Owing to vulnerabilities in the financial system, negative shocks may have serious consequences for the financial system and the Norwegian economy. The SyRB is designed to ensure that banks hold sufficient capital to withstand future downturns. The SyRB should reflect the assessment of structural vulnerabilities in the financial system, ie persistent features of the financial system that change little or rarely from year to year.

The Ministry of Finance sets the SyRB requirement. Norges Bank is responsible for preparing a decision basis and advising the Ministry of Finance on the level of the SyRB at least every other year.

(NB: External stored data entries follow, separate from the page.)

{"compound": "MnCo2Pt2", "space_group": "C2/m", "method": "r2SCAN", "ΔE_f [eV atom⁻¹]": -0.23}
{"compound": "KNbS2", "space_group": "P6_3/mmc", "method": "PBE", "crystal density [g/cm3]": 3.99, "formation energy ΔE_cp relative to the most competing phases [meV per atom]": 9, "cohesive energy of the solid [eV atom⁻¹]": 4.70}
{"compound": "Ni3B", "space_group": "Pnma", "method": "r2SCAN", "modulus of rigidity [GPa]": 89, "elastic modulus (E) [GPa]": 240}
{"compound": "BiSbTeSe2", "space_group": "R3m", "method": "HSE06", "theoretical bandgap [eV]": 1.04, "experimental value": "BiSbTeSe2 (alloy, R-3m): band gap 0.26 eV (5 K, onset of infrared transmittance)"}
{"compound": "Tl3NbS4", "space_group": "I-43m", "method": "r²SCAN+rVV10", "crystal density [g/cm3]": 6.22, "formation energy ΔE_cp relative to the most competing phases [meV per atom]": -38, "cohesive energy of the solid [eV atom⁻¹]": 4.04}
{"compound": "delafossite CuTaN2", "method": "HSE06", "net spin moment [μ_B/atom]": 0.00}
{"compound": "Cs2RbBiF6", "space_group": "Fm-3m", "method": "r2SCAN", "bulk modulus B [GPa]": 29}
{"compound": "Ta2B", "space_group": "I4/mcm", "method": "PBE", "modulus of rigidity [GPa]": 178, "elastic modulus (E) [GPa]": 432}
{"compound": "NiMnTeO6", "space_group": "P312", "method": "r²SCAN+U", "ΔE_f [eV atom⁻¹]": -1.32}
{"compound": "CuScSe2", "space_group": "P3m1", "method": "PBE", "ΔE_f [eV atom⁻¹]": -1.10}
{"compound": "Cs3PO3S", "space_group": "P2_1/m", "method": "G0W0@r²SCAN", "theoretical difference between the direct and fundamental G0W0 band gaps without excitonic effects [eV]": 0.09}
{"compound": "SnBrCl", "space_group": "Pnma", "method": "PBE", "volume [Å3/atom]": 36.9}
{"compound": "NiCl2", "space_group": "P6_3mc", "method": "r²SCAN+U", "volume [Å3/atom]": 21.2, "experimental value": "NiCl2 (R-3m): volume 20.31 Å³/atom (diffraction)"}
{"compound": "LaTeBr", "space_group": "P4/nmm", "method": "r2SCAN", "ε_∞ (r2SCAN)": 7.77}
{"compound": "Ta3ReNi2Si3", "space_group": "Amm2", "method": "r2SCAN", "crystal density [g/cm3]": 12.33, "cohesive energy of the solid [eV atom⁻¹]": 6.65, "density of states at the Fermi energy [per eV per atom]": 0.553}
{"compound": "La2Ni5Os2B6", "space_group": "C2/m", "method": "PBE", "theoretical bandgap [eV]": 0.00}
{"compound": "double perovskite Cs2NaLuBr6", "method": "DD-RSH-CAM with spin-orbit coupling", "theoretical bandgap [eV]": 7.30}
{"compound": "AgCuB2S4", "space_group": "R3", "method": "HSEsol", "net spin moment [μ_B/atom]": 0.00}
{"compound": "SbO2F", "space_group": "Pnma", "method": "r2SCAN", "volume [Å3/atom]": 12.8}
{"compound": "Cs2AgI3", "space_group": "Pnma", "method": "HSEsol", "ΔE_f [eV atom⁻¹]": -1.27}
{"compound": "KMgBr3", "space_group": "Pnma", "method": "r2SCAN", "ΔE_f [eV atom⁻¹]": -1.84}
{"compound": "Au12S5Br2", "space_group": "I-42m", "method": "r²SCAN+rVV10", "volume [Å3/atom]": 24.3}
{"compound": "CdFeF4", "space_group": "C2/c", "method": "r²SCAN+U", "theoretical bandgap [eV]": 1.38}
{"compound": "Ca3Lu2C7", "space_group": "I4/mmm", "method": "r2SCAN", "ΔE_f [eV atom⁻¹]": -0.21}
{"compound": "SrZnSbF", "space_group": "P4/nmm", "method": "r2SCAN", "ΔE_f [eV atom⁻¹]": -1.98}
{"compound": "YCo2B6", "space_group": "Cmmm", "method": "PBE", "maximum atomic magnetic moment μ_max [μB]": 0.23, "magnetisation μ_0M [T]": 0.07, "spin polarization ratio at the Fermi energy (absolute value) [%]": 15, "energy gain of the FM state over the most stable alternative spin configuration [meV per magnetic atom]": 0.8}
{"compound": "KCu3S2", "space_group": "C2/m", "method": "r²SCAN+rVV10", "ΔE_f [eV atom⁻¹]": -0.57}
{"compound": "KNi4Al2As2", "space_group": "I4/mmm", "method": "r2SCAN", "net spin moment [μ_B/atom]": 0.00}
{"compound": "Mn6Ru2Au", "space_group": "I4/mmm", "method": "r2SCAN", "volume [Å3/atom]": 14.4}
{"compound": "CsBiS2", "space_group": "R-3m", "method": "r²SCAN+rVV10", "negative of the reaction energy for O2 uptake [eV per molecule]": 4.90, "O2 mass uptake (step 1) [%]": 3.9}
{"compound": "rutile-type VF2", "method": "r2SCAN", "crystal density [g/cm3]": 3.98, "formation energy ΔE_cp relative to the most competing phases [meV per atom]": -114, "cohesive energy of the solid [eV atom⁻¹]": 5.19, "experimental value": "density 3960 kg/m³ (tetragonal)"}
{"compound": "NbMnP", "space_group": "Pnma", "method": "PBE", "bulk modulus B [GPa]": 214}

DFT results

formula; space group; system; method; remark; result; observed
InAlO3; R-3c; -; HSE06; -; theoretical smallest direct gap 3.771 eV; -
W3MoS5Se3; Pm, monoclinic; pressurized to 2 GPa; LDA; -; theoretical band gap 0.75 eV; -
W2MoO9; Cmmm, orthorhombic; -; PBE+U; doubtful; mean electron mass 0.25 electron masses; -
ordered Sn0.5Ge0.5Te; Cm, monoclinic; -; PBE; without LO-TO splitting; top optical phonon 153 cm⁻¹; -
Na3PS2Se2; P21; -; PBEsol; -; volume 22.3 Å³ per atom; -
ordered In0.5Ga0.5Se; -; sheet, biaxial in-plane strain ε = +0.75%; HSE06+D3(BJ); doubtful; ionization potential 6.34 eV; -
Cu2ScGaO4; P-3m1, trigonal; -; BLYP; -; volume 12.8 Å³ per atom; -
PbFCl; P63/mmc, hexagonal; uniaxially strained by +1% along [0001]; SCAN; -; volume 20.6 Å³ per atom; unstrained PbFCl (P4/nmm): volume = 20.31 Å³/atom (diffraction)
ZrS2; -; sheet; HSE06; -; ionization potential 7.04 eV; -
Al3AsS3; R3m, rhombohedral; -; PET-OMat-S (machine-learned potential); doubtful: the cell is unstable against strain in DFT; "elastic constant C11 63.65 GPa; elastic constant C12 58.25 GPa; elastic constant C13 18.62 GPa; elastic constant C33 27.14 GPa; elastic constant C44 2.36 GPa"; -
VZrSe4; -; sheet, biaxial in-plane strain ε = +3.6%; LDA; -; "density of states within about 0.2 eV of the Fermi level 0.698 states/eV per atom; spin polarisation near the Fermi level 90.35 %; largest spin moment on one atom 1.099 μB"; -
cubic zirconia; -; -; PBEsol; -; hole mass (harmonic mean over directions) 0.699 m_e; -
Na2Zn2CSe; P4mm, tetragonal; uniaxially strained by -1.5% along [110]; PET-OMat-S (machine-learned potential); -; volume 18.2 Å³ per atom; -
IrSn2; Fm-3m; at 1 GPa; PBE; without LO-TO splitting; top optical phonon 148 cm⁻¹; -
FeSi-type ruthenium monosilicide; -; -; HSE06; doubtful: the step to a band edge, which was taken from another method's bands, may not hold here; theoretical smallest direct gap 0.722 eV; band gap = 0.26 eV (electrical transport)
MgZn7O8; Pm; +0.8% biaxial strain in the (010) plane; rigid-ion Morse (force field); -; "energy relative to the unstrained cell 0.732 meV/atom; mean in-plane stress, positive in tension 1.297 GPa"; -
Rh; Fm-3m; -; PBE; -; "elastic constant C44 187.9 GPa; Poisson's ratio (Hill average) 0.249; longitudinal speed of sound in a polycrystal 6.222 km/s; transverse speed of sound in a polycrystal 3.594 km/s; elastic Debye temperature 491.0 K"; C44 = 184 GPa (single crystal), Poisson's ratio = 0.27, longitudinal speed of sound = 6.194 km/s (298 K), transverse speed of sound = 3470 m/s, Debye temperature = 480 K (low-temperature value)
Ni5AuSn2; Amm2, orthorhombic; -; PBE; doubtful: it includes the strain energy of another functional's geometry; energy of formation 0.01 eV per atom; -
In3NP2; Pm, monoclinic; -1.6% (001) biaxial strain; r²SCAN; -; theoretical band gap 0.00 eV; -
Al4BiAs2Sb; R3m, rhombohedral; -; r²SCAN+D4; -; hole mass (harmonic mean over directions) 0.176 m_e; -
SnSi7; R3; -; PBEsol; -; volume 19.3 Å³ per atom; -
InAlAsSb; P3m1, trigonal; -; PW91; -; bulk modulus 49 GPa; -
Na3Li2CoO4; Pmn21, orthorhombic; -; PBE+U; -; energy of formation -1.68 eV per atom; -
rock-salt silicon carbide; Fm-3m, cubic; +3% (001) biaxial strain; PBEsol; without LO-TO splitting; top optical phonon 572 cm⁻¹; unstrained SiC (3-layer polytype, F-43m): highest zone-centre phonon = 795 cm⁻¹ (Raman)
L12 TaIr3; Pm-3m, cubic; +0.75% (001) biaxial strain; r²SCAN; -; "density of states within about 0.2 eV of the Fermi level 0.318 states/eV per atom; mean Fermi velocity 6.547 10⁵ m/s; energy relative to the unstrained cell 3.115 meV/atom; mean in-plane stress, positive in tension 4.449 GPa"; -
PdNiGe2; Pmn21; -; PBE; -; density of states within about 0.2 eV of the Fermi level 0.298 states/eV per atom; -
ordered In0.25Ga0.75Te; P3m1, trigonal; -; r²SCAN+D3(BJ); doubtful: it includes the strain energy of another functional's geometry; energy of formation -0.41 eV per atom; -
TiSn3S5Se3; P3m1, trigonal; uniaxially strained by -1.2% along [1-100]; PBE+D3(BJ); doubtful: the cells may differ in a second way, such as a distortion that only some of them made, so their differences needn't come from the stated change; energy relative to the unstrained cell 1.187 meV/atom; -
GeHf5N8; Pm, monoclinic; -; PET-OMAD-S+D3(BJ) (machine-learned potential); -; energy of formation -1.37 eV per atom; -
LuRhCo; Imma; -3% biaxial strain in the (001) plane; PBEsol; -; volume 14.9 Å³ per atom; -
CsKSiF6; F-43m; +0.75% uniaxial strain along [110]; PBEsol; -; "energy relative to the unstrained cell -0.030 meV/atom; uniaxial stress, positive in tension 0.122 GPa"; -
HfZrTi2Si2Ge2; Pm, monoclinic; -3% biaxial strain parallel to (100), zero out-of-plane strain; PBE; -; "density of states within about 0.4 eV of the Fermi level 0.365 states/eV per atom; energy relative to the unstrained cell 33.66 meV/atom; mean in-plane stress, positive in tension -11.26 GPa"; -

The SyRB requirement was introduced in Norway in 2013 and was increased to 4.5% in 2020. In 2022 and 2024, the Ministry of Finance decided to keep the requirement unchanged at 4.5%, in line with Norges Bank’s advice.

The Norwegian SyRB has a materiality threshold for reciprocity for foreign banks of NOK 5 billion in risk‑weighted exposures. The requirement has been reciprocated by all jurisdictions with banks whose exposures exceed this threshold.

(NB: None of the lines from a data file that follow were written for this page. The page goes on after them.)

crystal & space group & case & method & remark & result & experimental value \\
\hline
AlGaInSb₃ & P3m1 & - & PET-OMat-S (machine-learned potential) & - & lowest optical phonon at the zone centre (negative if imaginary) 23.59 cm⁻¹ & - \\
WS2 & P63/mmc & - & DFT-LDA & - & lowest optical phonon at the zone centre (negative if imaginary) 36.75 cm⁻¹ & - \\
ZnCl₂ & R-3m & - & PBE+D3(BJ) & - & lowest optical phonon at the zone centre (negative if imaginary) 119.6 cm⁻¹; mean electronic relative permittivity 3.561; long-wavelength refractive index (mean over directions) 1.887; birefringence (extraordinary less ordinary index) -0.192 & ZnCl2 (phase not stated): refractive index = 1.69 \\
LaGeNO₂ & Pmma & - & GGA-PBE & - & lowest optical phonon at the zone centre (negative if imaginary) -192.2 cm⁻¹ & - \\
ScGaAl2N4 & P-42m & +1.6% biaxial strain in the (001) plane & GGA-PBEsol & - & lowest optical phonon at the zone centre (negative if imaginary) 203.5 cm⁻¹; mean electronic relative permittivity 5.737 & - \\
Co₂Li₉Ba & P6/mmm & - & MACE-MPA-0 (machine-learned potential) & - & lowest optical phonon at the zone centre (negative if imaginary) 44.61 cm⁻¹ & - \\
1T-NbTe₂ & P-3m1 & (0001) biaxial strain, ε = +3% & optB86b-vdW & - & lowest optical phonon at the zone centre (negative if imaginary) 108.2 cm⁻¹ & - \\
GaInSSe & P-6m2 & - & PBE+D3(BJ) & - & lowest optical phonon at the zone centre (negative if imaginary) 18.36 cm⁻¹ & - \\
InAl₂AsBi₂ & Cm & with the lattice vectors of InAl₂AsSb₂ & PET-MAD-S 1.6 (machine-learned potential) & - & lowest optical phonon at the zone centre (negative if imaginary) 36.42 cm⁻¹ & - \\
AlY₇N₈ & Cm & - & MACE-MPA-0+D3(BJ) (machine-learned potential) & - & lowest optical phonon at the zone centre (negative if imaginary) 69.73 cm⁻¹ & - \\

The capital adequacy framework has become more extensive and complex over the past 15 years. The European Commission has announced that it will propose changes to bank regulation in 2026. One aim is to simplify the regulatory framework for capital adequacy and reporting. There are good reasons to explore opportunities to simplify complex and comprehensive regulations, but this should not be at the expense of financial system resilience. Under the current capital requirements, Norwegian households and firms have had ample access to credit, and the banking services markets overall appear to function well.

The decision basis for the advice on the systemic risk buffer comprises this letter and the reports Financial Stability Report 2026 H1 and Financial Stability Report 2025 H2. Norges Bank’s framework for advice on the SyRB is also attached. In preparing its advice, Norges Bank has exchanged information and assessments with the Financial Supervisory Authority of Norway (see also the letter from the Financial Supervisory Authority).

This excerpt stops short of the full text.